START TEXT BLOCK

George Saunders on Overcoming Uncertainty in Writing

George Saunders

The following first appeared in Lit Hub’s The Craft of Writing newsletter—sign up here. It is from Story Club with George Saunders, a Substack publication and literary community where Saunders offers weekly discussions of the craft of the short story. Both free and paid subscriptions are available here.


A few years ago, in my MFA writers’ workshop at Syracuse University, we were critiquing a story by a truly wonderful writer, and it was a damned good story too. In it, a brother and a sister were living together because the brother, a former star athlete, had suffered a brain injury and wasn’t able to live alone. The story was narrated by a man in love with the sister. In the scene in question, the man drives by on a steamy summer evening, sees the sister on the porch, joins her up there—and the sparks start to fly. It was one of the best depictions of strong mutual desire I’ve ever read. It was clear that the two were about to do it, right there on the porch. Although, the brother was asleep, just on the other side of a screen door.

So, the writer had made a lovely, consequence-rich moment. (“How can they have sex right there on the porch? How can they not? What if he wakes up? Oh God, that would be terrible. Yet it would also be cool. Talk about raising the stakes!”) Then, at the critical moment, as the man reached for the woman—a teapot inside the house came to a boil.

The women went inside, the sexual energy went poof, the man went home.

At the time, as I recall it, we critiqued this as an oversight on the writer’s part—she hadn’t told us there was a teapot on the stove. After workshop, the writer admitted that she wasn’t entirely sure what she wanted to have happen in that scene—and a little light went on in my head.

That teapot wasn’t an oversight, or a mistake, I realized, it was a placeholder—a kind of “To Be Determined” sign, the subconscious’s way of saying, “I know this is important and I don’t want to screw it up. Can I get back to you?” (Like one of those Magic Eight Balls, the story was saying, “Ask again later.”)

END TEXT BLOCK

# WORK TO BE COMPLETED:
List every character in the workshop story that the piece on overcoming uncertainty in writing describes.

START DATA EXTRACTS

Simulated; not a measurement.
{"fragment": "SiHCl2", "formula": "SiHCl2", "covered_by": "Co*, 24 in the cell, or 20.5 a nm²", "face": "CoSi(100)", "about": "Part of a network of reactions for the thermal atomic layer deposition of CoSi on itself. The slab was cut from the crystal at rev-vdW-DF2's lattice (a = 4.419 Å), and is 7.5 Å thick, with its lowest 50% of atoms held and Co and Si outermost. In rev-vdW-DF2 it had the lowest surface energy, by only 1 to 3%, of 29 endings of 6 low-index faces that aren't polar, each in its smallest cell, at chemical potentials midway between those of the film's equilibria with its two neighbouring solids. In rev-vdW-DF2's tests of this slab with Cl, CO and an adatom, a finer k-mesh than the energies' moved an energy of adsorption by up to 0.008 eV (0.5%), a wider cell (where the site was the same) by 0.005 eV (0.3%), and more held layers by 0.01 eV (0.7%), where the percentages are of those energies' mean size. The clean slab has no moment in rev-vdW-DF2, but r²SCAN+rVV10 has a magnetic state that is 20 meV an atom lower, which isn't used.", "method": "Plane-wave PAW DFT in our DFT code. rev-vdW-DF2 made the structures and vibrations, from starts that learned potentials proposed, and r²SCAN+rVV10, optB88-vdW and RPBE are single points on those structures. optB88-vdW is close kin to rev-vdW-DF2, so their agreement shows little. RPBE has no dispersion, so it binds large fragments too weakly, to the slab and to each other. A star marks what is adsorbed. Energies are electronic, with no zero-point energy unless they say so. PET-MAD ran with D3 dispersion. The slab is Co48Si48, with its lowest 48 atoms held, in a cell of 1.17 nm² by 25 Å, with a dipole correction. Its k-mesh is 2×2 shifted for structures and 3×3 for energies, which are extrapolated from a Gaussian smearing of 0.2 eV. Each energy had a search for lower electronic states. rev-vdW-DF2's also tested for a magnet, and the other methods have spin only where it found one. In a bond or a structure the slab's atoms are marked (s) and the layer's (l), and z is from the slab's highest atom under the layer alone. Atoms count as bonded within 1.22 times the sum of their covalent radii plus 0.1 Å, and hollows of different stacking aren't told apart. The layer serves as the surface. Its atoms stay near their places in the lowest arrangement found in which all touch the slab, and none of the slab's moves by over about 1.8 Å. Each energy is taken against that layer alone. Whatever the equation names is added to the whole layer. Whether such a layer would form, or last at a process's temperature, isn't tested here.", "the_layer_alone_in_rev-vdW-DF2": {"copies_by_their_bonds": {"Co to 1 Co and 1 Si": 12, "Co to 2 Co and 3 Si": 6, "Co to 3 Co and 2 Si": 6}, "contacts_of_bonding_length_between_copies": {"Co–Co": 72}}, "known_errors": ["Against 9 binding energies of H, O and small molecules on Ru, Rh and Ir, derived from measurements, the mean absolute error was 0.33 eV (29% of the mean size) in rev-vdW-DF2, 0.49 (43%) in r²SCAN+rVV10, 0.33 (29%) in optB88-vdW and 0.29 (25%) in RPBE. In rev-vdW-DF2, all of them were too strong. RPBE's error is mostly that of NH₃ and two alkanes, which it binds too weakly or not at all. In rev-vdW-DF2, 7 differences between them of over 0.2 eV (0.61 on average) were 25% off, and 100% had the right sign. So rev-vdW-DF2 missed our pass mark (0.2 eV and 25%, with differences under 50% off and 85% right in sign). Trends between faces are barely tested. No measured case had a halogen, a precursor or a large ligand, or was on Mo or a compound.", "That check is of clean faces. Among spectators only two values were checked, water's binding among O on Ru and CO's barrier to burning among O on Rh (with 0.44 of a layer, against the measured 0.5), and the mean absolute error was 0.18 eV (20% of the mean size) in rev-vdW-DF2, 0.33 (37%) in r²SCAN+rVV10, 0.18 (21%) in optB88-vdW and 0.27 (30%) in RPBE. These are too few for a pass.", "A lower arrangement may exist. For 28 of 280 early fragments on covered faces, a saddle's descent lay over 0.07 eV below the search's state: for two large precursors by about 1 eV, or a third of their binding, and otherwise by up to 0.4 eV.", "Of 161 random states and tops on covered faces, a search twice as long from another seed found one lower by over 0.1 eV for 29 (18%), by 1.12 eV at most, and only a higher one for 25. It found one for 1 of the 2 that had none.", "In 14 random cases with no spin in the narrower cells, VASP's r²SCAN+rVV10 gave the saddles' heights over their two ends within 0.008 eV of this program's on average (1.0% of their mean size), and 0.04 eV at worst."], "search": "The learned potential PET-MAD relaxed 112 starts, and then 64 changes to the lowest. Another learned potential relaxed the lowest again, with more starts. DFT relaxed 5 of the proposed structures.", "reaction": "2 HCl(g) + SiH4(g) → SiHCl2* + 2.5 H2(g)", "its_energy_eV": {"covered": {"rev-vdW-DF2": -3.82, "r²SCAN+rVV10": -4.43, "optB88-vdW": -3.76, "RPBE": -2.54, "range": "1.89 eV, 52% of their mean size (0.67 eV without RPBE)", "signs": "agree"}, "clean": {"rev-vdW-DF2": -3.11, "r²SCAN+rVV10": -3.41, "optB88-vdW": -2.99, "RPBE": -2.01}}, "rise_from_the_clean_face_eV": {"rev-vdW-DF2": -0.71, "optB88-vdW": -0.77, "RPBE": -0.53, "range": "0.24 eV, 36% of their mean size (0.06 eV without RPBE)", "signs": "agree"}, "in_rev-vdW-DF2": {"bonded": "Cl to 1 Co (×2); Si to 4 Co; H to 1 Co", "bonded_on_the_clean_face": "Si to 2 Co and 3 Si; H to 1 Co; Cl to 1 Co", "bonds_to_the_slab_Å": {"Cl1–Co(l)": [2.45], "Si2–Co(l)": [2.14, 2.28, 2.74, 2.82], "H3–Co(l)": [1.67], "Cl4–Co(l)": [2.44]}, "own_bonds_Å": {"Cl1–Si2": 2.17, "Si2–H3": 1.65, "Si2–Cl4": 2.18}, "bader_charge_e": -0.18, "bader_charges_e": {"Cl1": -0.68, "Si2": 1.7, "H3": -0.52, "Cl4": -0.68}, "work_function_eV": {"the_layer_alone": 5.01, "with_it": 4.93}, "moment_of_the_cell_μB": {"the_layer_alone": 41.32, "with_it": 39.31}, "wavenumbers_cm-1": "40 80 93 103 151 184 276 383 443 483 1045 1476", "structure_Å": "Cl1 0.00 0.00 4.53; Si2 1.66 -0.72 3.34; H3 2.86 0.30 3.81; Cl4 2.27 -2.46 4.52; Co(l) -0.79 -0.24 2.22; Co(l) 3.08 0.64 2.19; Co(l) 1.68 -1.13 1.24; Co(l) -0.02 -2.57 2.02; Co(l) 2.35 -3.39 2.26"}, "doubts": ["Some of these results are doubtful; see the notes after them."], "notes_on_the_results": {"doubts": ["SiHCl2* has a moment, but r²SCAN+rVV10 would make the whole slab a magnet. So that method ran without spin, and its energy includes rev-vdW-DF2's change with spin, of -4.48 eV.", "In rev-vdW-DF2 4 of 5 starts of SiHCl2* didn't stay as they were. The lowest of those became SiCl* + Cl* + H*, 0.96 eV below the given state, which may be short-lived.", "The layer alone has a moment, but r²SCAN+rVV10 would make the whole slab a magnet. So that method ran without spin, and its energy includes rev-vdW-DF2's change with spin, of -4.89 eV."]}, "run_times": ["a search for a fragment's layers with the learned potential PET-MAD (124 atoms): 4,373 s on 16 vCPUs (AMD EPYC).", "anneals by molecular dynamics, and relaxations with a learned potential, and not DFT (120 atoms): 119 s on one shared H100.", "relaxations with a learned potential, and not DFT, 2 runs (120 to 124 atoms): 2 to 32 s each on one shared H100.", "rev-vdW-DF2 relaxation of a slab in our DFT code, 9 runs (120 to 124 atoms): 285 to 3,146 s each on 16 vCPUs (AMD EPYC, Intel Xeon).", "rev-vdW-DF2 single point on a slab in our DFT code, with a search for lower electronic states, 3 runs (120 to 124 atoms): 233 to 279 s each on 32 vCPUs (AMD EPYC).", "a search for a fragment's poses with the learned potential PET-MAD (124 atoms): 1,251 s on 16 vCPUs (Intel Xeon).", "r²SCAN+rVV10 single point on a slab in our DFT code, with a search for lower electronic states, 2 runs (120 to 124 atoms): 252 to 279 s each on 16 vCPUs (AMD EPYC).", "rev-vdW-DF2 single point on a slab in our DFT code, with a search for lower electronic states, 3 runs (120 to 124 atoms): 71 to 205 s each on 16 vCPUs (AMD EPYC).", "optB88-vdW single point on a slab in our DFT code, with a search for lower electronic states, 2 runs (120 to 124 atoms): 328 to 381 s each on 32 vCPUs (AMD EPYC, Intel Xeon).", "RPBE single point on a slab in our DFT code, with a search for lower electronic states, 2 runs (120 to 124 atoms): 845 to 1,202 s each on 32 vCPUs (AMD EPYC, Intel Xeon).", "rev-vdW-DF2 force constants of an adsorbate by finite differences in our DFT code (124 atoms): 1,685 s on 16 vCPUs (Intel Xeon)."]}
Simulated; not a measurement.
{"formula": "Ta5NbRu6", "space_group": "Immm", "property": "orbital make-up of the electronic states", "method": {"name": "r²SCAN, with Löwdin's projections of the states", "program": "our DFT code", "known_error": "In our tests on 61 crystals, our DFT code and VASP agreed within 0.05 eV on a centre and 1 point on a share nine times in ten, but another choice of orbitals often changes a share by 10 to 60% of itself, and typically moves a centre by 0.1 eV, or by 0.3 for an early metal's d and 0.7 for a metal's p."}, "notes": ["Our DFT code projects the states on free atoms' orbitals, made orthogonal by Löwdin's method, and our own script averages over energy, so counts and shares are approximate.", "A shell's centre is the mean energy of the middle 80% of its filled states, over all its element's atoms, and its marks are the means around their 10% and 90% points. Its count includes its share of the bonds, so a formally empty shell has one too.", "Energies are from the Fermi level, and states are counted down to −12 eV, or −17 for Ta 5d and Nb 4d. A shell may have gaps between its marks, so its centre is a mean and needn't be a level. Weight in a distant band can pull a mark far out, and the centre too.", "Densities of states are of both spins, and are converged to about 5%, except beside narrow peaks and in dips. Those at the Fermi level are averaged over about 0.1 eV, so beside a steep edge they take in its tail.", "The rest of the states lies in shells that aren't named, such as most elements' outer s, or in no orbital, as between the atoms. Most metals' empty p shells aren't projected on, so their neighbours' counts and shares take in part of that weight.", "These states are calculated without spin–orbit coupling, which would split Ta 5d."], "structure": {"cell": {"a": 4.323, "b": 6.89, "c": 12.677}, "sites": [["Ta", "2a", 0, 0, 0], ["Ta", "4i", 0, 0, 0.3558], ["Ta", "4j", 0.5, 0, 0.1819], ["Nb", "2d", 0.5, 0, 0.5], ["Ru", "4h", 0, 0.2844, 0.5], ["Ru", "8l", 0, 0.2276, 0.1681]], "relaxed_in": "r²SCAN", "starting_structure": "a guess, made by putting other elements into another crystal's structure, and relaxing or resizing it with learned potentials"}, "values": {"filled_shells": {"Ta 5d": {"electrons_per_atom": 3.8, "centre_eV": -3.11, "lower_mark_eV": -5.1, "upper_mark_eV": -0.7}, "Nb 4d": {"electrons_per_atom": 4.2, "centre_eV": -2.25, "lower_mark_eV": -4.8, "upper_mark_eV": -0.3}, "Ru 4d": {"electrons_per_atom": 7.3, "centre_eV": -2.98, "lower_mark_eV": -4.9, "upper_mark_eV": -1.1}}, "states_at_the_fermi_level_per_eV_per_atom": 0.63, "mean_states_per_eV_per_atom_in_ranges_from_the_fermi_level": {"−1.5 to 0 eV": 0.76, "−0.3 to 0 eV": 0.77, "0 to 0.3 eV": 0.53, "0 to 1.5 eV": 0.69}, "shares_at_the_fermi_level_percent": {"Ru 4d": 40, "Ta 5d": 34, "Nb 4d": 12, "the rest": 14}, "states_at_the_fermi_level_per_eV_per_atom_of_its_element": {"Ta 5d": 0.51, "Nb 4d": 0.88, "Ru 4d": 0.5}}, "ground_state": {"method": "r²SCAN", "program": "our DFT code", "energy_above_hull_meV_per_atom": 3, "magnetic_order": "none"}, "notes_on_the_results": {"notes": ["Within 1.5 eV of the Fermi level the density of states, per eV and atom and averaged over about 0.1 eV, is highest (1.34) at the upper end of that range. Within 1.5 eV of the Fermi level it is lowest (0.36) at +0.65 eV."]}, "run_times": {"this_property": ["Our DFT code, r²SCAN single point with density of states (12 atoms, 9×9×9 k-mesh, 16×16×16 k-mesh for the density of states): 78 s on 16 vCPUs (AMD EPYC)."]}}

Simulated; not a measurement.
{"material": "amorphous Nb₀.₈Ti₀.₂O₂.₄ on Si", "family": "amorphous insulators on silicon, germanium and other cubic channels", "design": {"channel": "Si", "host": "Nb", "guest": "Ti", "share": 0.2, "nitrogen": 0}, "what": "one periodic stack of amorphous Nb₀.₈Ti₀.₂O₂.₄ and Si(001), with two interfaces", "formula": "Nb28Ti7O100Si88", "method": "A stack is periodic, with two abrupt interfaces on Si(001), and has no native oxide, interlayer, hydrogen or fixed charge. The insulator has just enough extra anions to take the electrons of the faces' cut bonds. The insulator was melted and quenched between the faces by the learned potential PET-MAD, with every mass set to 25 u, under restraints that keep the channel whole, its back bonds free of anions, the anions apart and the film unpolarised. Then r²SCAN relaxed it for up to about eight steps at one k-point, with the channel's inner planes held, and lined up the two sides by the potentials at their atoms. The insulator's edges are medians over 6 cells of the glass alone, which PET-MAD quenched and r²SCAN relaxed. They are from PBE0 with 1/ε∞ of exact exchange, in one snapshot of PET-MAD's zero-point and 300 K vibrations. The channel's edges are HSE06's at r²SCAN's lattice, with the valence edge raised as spin–orbit coupling raises r²SCAN's. The code is our DFT code, but for the channel's lattice and spin–orbit shift and the glass's ε∞, which are VASP's.", "check_against_measurements": {"summary": "This method failed its check, against internal photoemission from one group on 12 channels and photoemission from seven groups on silicon. Between channels, a change in the insulator's conduction edge over the channel's valence edge was 0.68 eV off (root mean square), where 0.5 was allowed and predicting no change gives 0.70. A change of insulator was 0.69 eV off for electrons, against 0.64, and 0.87 for holes, against 0.92. Without silica, both were about twice as far off as predicting no change. Against internal photoemission, the conduction edges of insulators other than silica lay 0.5 eV too low on silicon, on average, and 0.5 eV too high on germanium. Barriers for holes were 0.7 eV too high on average, and Al₂O₃'s and HfO₂'s on silicon 0.9 to 2.3 eV too high. Nine of the alloy channels weren't compared, SiGe among them. The channel's gap, which the barrier for electrons subtracts, is unchecked, as are the density, the permittivity and the bonds.", "properties": {}}, "caveats": ["The potential feels no long-range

END DATA EXTRACTS

# THE ANSWER:
- The brother, a former star athlete who had suffered a brain injury
- The sister, who lives with him
- The man in love with the sister, who narrates the story